━━━ PROVIDED PASSAGE ━━━

The Peripheral Component Interconnect standard (in practice almost always shortened to PCI) specifies a computer bus for attaching peripheral devices to a computer motherboard (a so-called local bus). These devices can take the form of:

  • integrated circuits fitted on the motherboard itself (called planar devices in the PCI specification); or
  • expansion cards that fit in sockets.

PCI occurs commonly in PCs, where it has displaced ISA as the standard bus, but it also appears in other computer types. Unlike ISA buses, the PCI bus enables dynamic configuration of a peripheral device. At boot up time the PCI card's BIOS and the system BIOS interact and negotiate the resources that the PCI card requests. This enables allocation of IRQs and port addresses through a dynamic process, unlike the ISA bus case which required manual configuration of IRQs using external jumpers. Apart from this, the PCI bus provides a detailed description of all the connected PCI devices through the PCI Configuration Space.

The PCI specification covers the physical size of the bus (including wire spacing), electrical characteristics, bus timing and protocols. The PCI Special Interest Group (PCISIG) sells copies of the specification at http://www.pcisig.com/.

━━━

TASK INSTRUCTIONS.
A) According to the passage on the PCI standard, what did the ISA bus require for the manual configuration of IRQs?
B) List every aspect of the bus that the PCI specification covers, as stated in the passage on the PCI standard.

━━━ DATA PROVIDED ━━━

Y 0.12 5.257 -5.354
Y 5.287 0.001 -5.306
Y 10.469 0.087 -5.336
Y 2.613 2.402 -5.334
Y 5.334 5.299 -5.3
Y 2.664 7.64 -5.301
Y 7.952 8.273 -5.301
B 10.589 2.646 -4.516
O 6.777 1.362 -4.259
O 3.849 3.937 -4.268
O 9.152 6.616 -4.28
O 1.469 9.326 -4.262
O 9.721 3.647 -3.86
O 4.27 6.794 -3.921
O 6.337 9.112 -3.921
O 3.845 1.064 -3.822
O 6.75 4.228 -3.818
O 1.405 6.367 -3.819
O 9.202 9.531 -3.814
Y 5.306 2.646 -3.014
Y 0.001 7.955 -3.021
Y 2.996 5.288 -2.652
Y 8.323 5.298 -2.648
Y 2.361 10.536 -2.611
Y 7.617 10.606 -2.649
Y 5.325 7.935 -2.312
Y 0.012 2.644 -2.025
O 6.716 6.325 -1.528
O 3.934 9.541 -1.504
O 9.215 1.001 -1.421
O 6.337 1.483 -1.383
O 4.278 3.805 -1.388
O 1.402 4.297 -1.416
O 9.577 6.794 -1.39
O 1.067 9.082 -1.375
O 1.536 1.342 -1.064
O 9.081 3.947 -1.001
O 3.835 6.668 -1.036
O 6.796 9.219 -1.036
Y 5.342 5.283 -0.018
Y 7.972 7.595 -0.013
Y 5.294 10.605 -0.004

A periodic cell (1 B, 47 O and 32 Y atoms, charge +2, atomic moments summing to 0.5 μB), relaxed in r2SCAN:
80
Lattice="0 0 -10.6087 0 10.6087 0 10.6087 0 0" pbc="T T T"
Y 5.277 0.018 -10.575
Y 7.936 2.362 -10.591
Y 0.017 5.314 -10.591
Y 2.671 8.301 -10.608
Y 0.087 -0.001 -10.537
O 3.807 1.4 -9.565
O 6.842 3.936 -9.589
O 1.49 6.713 -9.571
O 9.145 9.26 -9.566
O 9.578 1.526 -9.305
O 1.07 3.83 -9.238
O 6.366 6.806 -9.24
O 4.259 9.135 -9.233
O 6.696 1.072 -9.129
O 3.957 4.283 -9.125
O 9.242 6.366 -9.116
O 1.388 9.597 -9.086
Y 5.326 2.684 -8.31
Y 0.007 7.951 -8.297
Y 3.023 0.023 -7.955
Y 8.297 0.022 -7.977
Y 2.342 5.346 -7.98
Y 7.635 5.319 -7.964
Y 0.022 2.697 -7.631
Y 5.314 7.97 -7.641
O 1.426 1.103 -6.751
O 9.254 4.274 -6.807
O 3.962 6.368 -6.806
O 6.694 9.577 -6.816
O 4.304 1.513 -6.711
O 6.376 3.833 -6.694
O 1.069 6.83 -6.689
O 9.574 9.127 -6.631
O 9.159 1.377 -6.379
O 1.524 3.971 -6.389
O 6.846 6.718 -6.363
O 3.817 9.247 -6.366
Y 2.766 2.435 -5.378
Y 0.08 10.604 -5.427
Y 5.284 0.015 -5.35
Y 7.981 2.995 -5.314
Y 0.033 5.326 -5.331
Y 5.358 5.344 -5.312
Y 2.686 7.626 -5.319
Y 7.929 8.284 -5.348
O 6.76 1.386 -4.281
O 3.889 3.976 -4.294
O 1.5 9.264 -4.279
O 9.158 6.781 -4.241
O 9.597 3.849 -3.953
O 3.892 1.076 -3.851
O 4.285 6.817 -3.935
O 6.361 9.102 -3.947
O 6.726 4.275 -3.824
O 1.412 6.354 -3.817
O 9.317 9.8 -3.535
Y 5.306 2.701 -3.021
Y 0.092 7.891 -2.957
B 9.966 0.293 -2.929
Y 3.031 5.31 -2.668
Y 8.325 5.322 -2.666
Y 2.322 0.015 -2.646
Y 7.33 10.596 -2.638
Y 0.113 2.777 -2.372
Y 5.289 7.929 -2.296
O 9.328 0.818 -1.795
O 1.413 4.329 -1.475
O 6.711 6.355 -1.5
O 3.923 9.595 -1.511
O 6.367 1.523 -1.372
O 4.289 3.829 -1.393
O 9.59 6.788 -1.375
O 1.058 9.126 -1.357
O 1.487 1.425 -1.078
O 9.18 3.853 -1.1
O 3.826 6.696 -1.04
O 6.741 9.228 -1.012
Y 2.679 3.028 -0.007
Y 5.322 5.323 -0.009
Y 7.972 7.631 -0.002

A periodic cell (1 B, 47 O and 32 Y atoms, charge +5), relaxed in r2SCAN:
80
Lattice="0 0 -10.6087 0 10.6087 0 10.6087 0 0" pbc="T T T"
Y 5.346 0.01 -10.557
Y 7.93 2.334 -10.583
Y 5.288 5.353 -10.586
Y 10.602 5.381 -10.572
Y 7.947 7.646 -10.594
Y 2.653 8.282 -10.536
O 3.777 1.404 -9.617
O 6.804 3.975 -9.578
O 9.109 9.266 -9.56
O 1.472 6.734 -9.519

━━━

SOLUTIONS PER TASK.
A) External jumpers.

B)
- Physical size of the bus (including wire spacing)
- Electrical characteristics
- Bus timing
- Protocols